● **Task to carry out**
Answer from the Flink checkpoint thread:
(a) To what value does Vinay Patil increase the checkpoint interval so that the data gets written to the S3 sink?
(b) What payload rate is given for the KS1 stream?
(c) What path is passed to FsStateBackend?

Re: Flink Checkpoint runs slow for low load stream

vinay patil Mon, 26 Sep 2016 10:40:05 -0700

I am not sure about that, I will run the pipeline on cluster and share the
details
Since window is a stateful operator , it will store only the key part in
the state backend and not the value , right ?


Regards,
Vinay Patil

On Mon, Sep 26, 2016 at 12:13 PM, Stephan Ewen [via Apache Flink User
Mailing List archive.] <ml-node+s2336050n9181...@n4.nabble.com> wrote:

> @vinay - Is it in your case large state that causes slower checkpoints?
>
> On Mon, Sep 26, 2016 at 6:17 PM, vinay patil <[hidden email]
> <http:///user/SendEmail.jtp?type=node&node=9181&i=0>> wrote:
>
>> Hi,
>>
>> I am also facing this issue, in my case the data is flowing continuously
>> from the Kafka source, when I increase the checkpoint interval to 60000,
>> the data gets written to S3 sink.
>>
>> Is it because some operator is taking more time for processing, like in
>> my case I am using a time window of 1sec.
>>
>> Regards,
>> Vinay Patil
>>
>> On Mon, Sep 26, 2016 at 10:08 AM, Chakravarthy varaga [via Apache Flink
>> User Mailing List archive.] <[hidden email]
>> <http:///user/SendEmail.jtp?type=node&node=9179&i=0>> wrote:
>>
>>> Hi Stefan,
>>>
>>>     Please find my responses below.
>>>
>>>     - What source are you using for the slow input?
>>> *     [CVP] - Both stream as pointed out in my first mail, are Kafka
>>> Streams*
>>>   - How large is the state that you are checkpointing?
>>>
>>> *[CVP] - I have enabled checkpointing on the StreamEnvironment as below.*
>>>
>>>
>>>
>>> *         final StreamExecutionEnvironment streamEnv =
>>> StreamExecutionEnvironment.getExecutionEnvironment();
>>> streamEnv.setStateBackend(new
>>> FsStateBackend("file:///tmp/flink/checkpoints"));
>>> streamEnv.enableCheckpointing(10000);*
>>>
>>>
>>> *      In terms of the state stored, the KS1 stream has payload of 100K
>>> events/second, while KS2 have about 1 event / 10 minutes... basically the
>>> operators perform flatmaps on 8 fields of tuple (all fields are
>>> primitives). If you look at the states' sizes in dashboard they are in
>>> Kb...*
>>>   - Can you try to see in the log if actually the state snapshot takes
>>> that long, or if it simply takes long for the checkpoint barriers to
>>> travel through the stream due to a lot of backpressure?
>>>     [CVP] -There are no back pressure atleast from the sample
>>> computation in the flink dashboard. 100K/second is low load for flink's
>>> benchmarks. I could not quite get the barriers vs snapshot state. I have
>>> attached the Task Manager log (DEBUG) info if that will interest you.

● **Raw data**

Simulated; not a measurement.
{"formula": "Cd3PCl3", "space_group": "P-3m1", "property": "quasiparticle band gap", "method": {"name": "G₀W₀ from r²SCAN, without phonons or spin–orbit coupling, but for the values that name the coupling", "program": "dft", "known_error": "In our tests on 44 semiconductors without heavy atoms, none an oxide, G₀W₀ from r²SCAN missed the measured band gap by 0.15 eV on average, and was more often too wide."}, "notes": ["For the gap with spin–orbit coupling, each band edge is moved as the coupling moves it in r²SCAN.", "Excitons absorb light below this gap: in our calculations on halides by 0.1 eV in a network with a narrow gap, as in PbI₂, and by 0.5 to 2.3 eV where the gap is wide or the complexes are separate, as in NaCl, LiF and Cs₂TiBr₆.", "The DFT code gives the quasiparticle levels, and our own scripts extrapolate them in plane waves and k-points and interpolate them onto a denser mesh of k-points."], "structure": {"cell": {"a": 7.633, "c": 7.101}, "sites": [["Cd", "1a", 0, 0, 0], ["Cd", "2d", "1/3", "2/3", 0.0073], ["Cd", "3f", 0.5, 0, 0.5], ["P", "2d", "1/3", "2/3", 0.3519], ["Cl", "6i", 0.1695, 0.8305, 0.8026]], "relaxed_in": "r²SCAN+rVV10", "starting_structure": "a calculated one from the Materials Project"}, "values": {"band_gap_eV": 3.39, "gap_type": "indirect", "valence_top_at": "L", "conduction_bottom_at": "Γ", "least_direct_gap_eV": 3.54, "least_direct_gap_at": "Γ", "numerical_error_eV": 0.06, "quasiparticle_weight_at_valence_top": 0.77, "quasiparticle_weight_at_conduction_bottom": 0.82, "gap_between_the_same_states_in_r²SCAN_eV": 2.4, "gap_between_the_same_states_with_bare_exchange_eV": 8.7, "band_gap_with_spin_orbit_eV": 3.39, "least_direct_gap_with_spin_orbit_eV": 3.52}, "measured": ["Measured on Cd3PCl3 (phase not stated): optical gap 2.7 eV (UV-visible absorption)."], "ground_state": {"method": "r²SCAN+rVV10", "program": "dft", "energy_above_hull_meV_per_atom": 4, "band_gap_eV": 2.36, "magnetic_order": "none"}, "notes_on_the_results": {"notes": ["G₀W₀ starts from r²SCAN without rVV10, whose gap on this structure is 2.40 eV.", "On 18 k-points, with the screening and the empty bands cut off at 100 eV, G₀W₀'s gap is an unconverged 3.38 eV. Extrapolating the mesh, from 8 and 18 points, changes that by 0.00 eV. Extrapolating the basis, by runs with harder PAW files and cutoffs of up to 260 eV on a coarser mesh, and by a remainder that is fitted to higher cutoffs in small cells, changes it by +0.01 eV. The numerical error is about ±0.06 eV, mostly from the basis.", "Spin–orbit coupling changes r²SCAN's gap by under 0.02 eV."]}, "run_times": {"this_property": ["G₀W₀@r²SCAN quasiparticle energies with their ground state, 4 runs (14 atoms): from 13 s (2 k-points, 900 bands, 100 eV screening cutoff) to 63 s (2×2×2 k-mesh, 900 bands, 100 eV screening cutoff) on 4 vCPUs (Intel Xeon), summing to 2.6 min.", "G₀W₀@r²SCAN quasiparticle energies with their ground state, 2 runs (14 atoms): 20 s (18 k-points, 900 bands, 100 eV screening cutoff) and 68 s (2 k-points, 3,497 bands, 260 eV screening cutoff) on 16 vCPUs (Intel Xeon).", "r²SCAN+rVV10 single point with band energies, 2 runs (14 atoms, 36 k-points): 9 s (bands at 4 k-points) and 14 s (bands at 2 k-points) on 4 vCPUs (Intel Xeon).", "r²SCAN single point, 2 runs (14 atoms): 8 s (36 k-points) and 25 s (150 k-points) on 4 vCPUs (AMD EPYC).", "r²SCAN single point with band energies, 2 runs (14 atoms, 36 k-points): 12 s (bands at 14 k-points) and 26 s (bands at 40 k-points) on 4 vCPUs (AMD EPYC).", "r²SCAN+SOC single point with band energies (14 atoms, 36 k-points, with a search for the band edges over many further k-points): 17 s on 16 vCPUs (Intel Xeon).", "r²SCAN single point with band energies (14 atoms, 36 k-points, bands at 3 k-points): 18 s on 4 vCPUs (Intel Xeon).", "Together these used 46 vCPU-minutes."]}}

● **Task answer**
(a) 60000
(b) 100K events/second
(c) file:///tmp/flink/checkpoints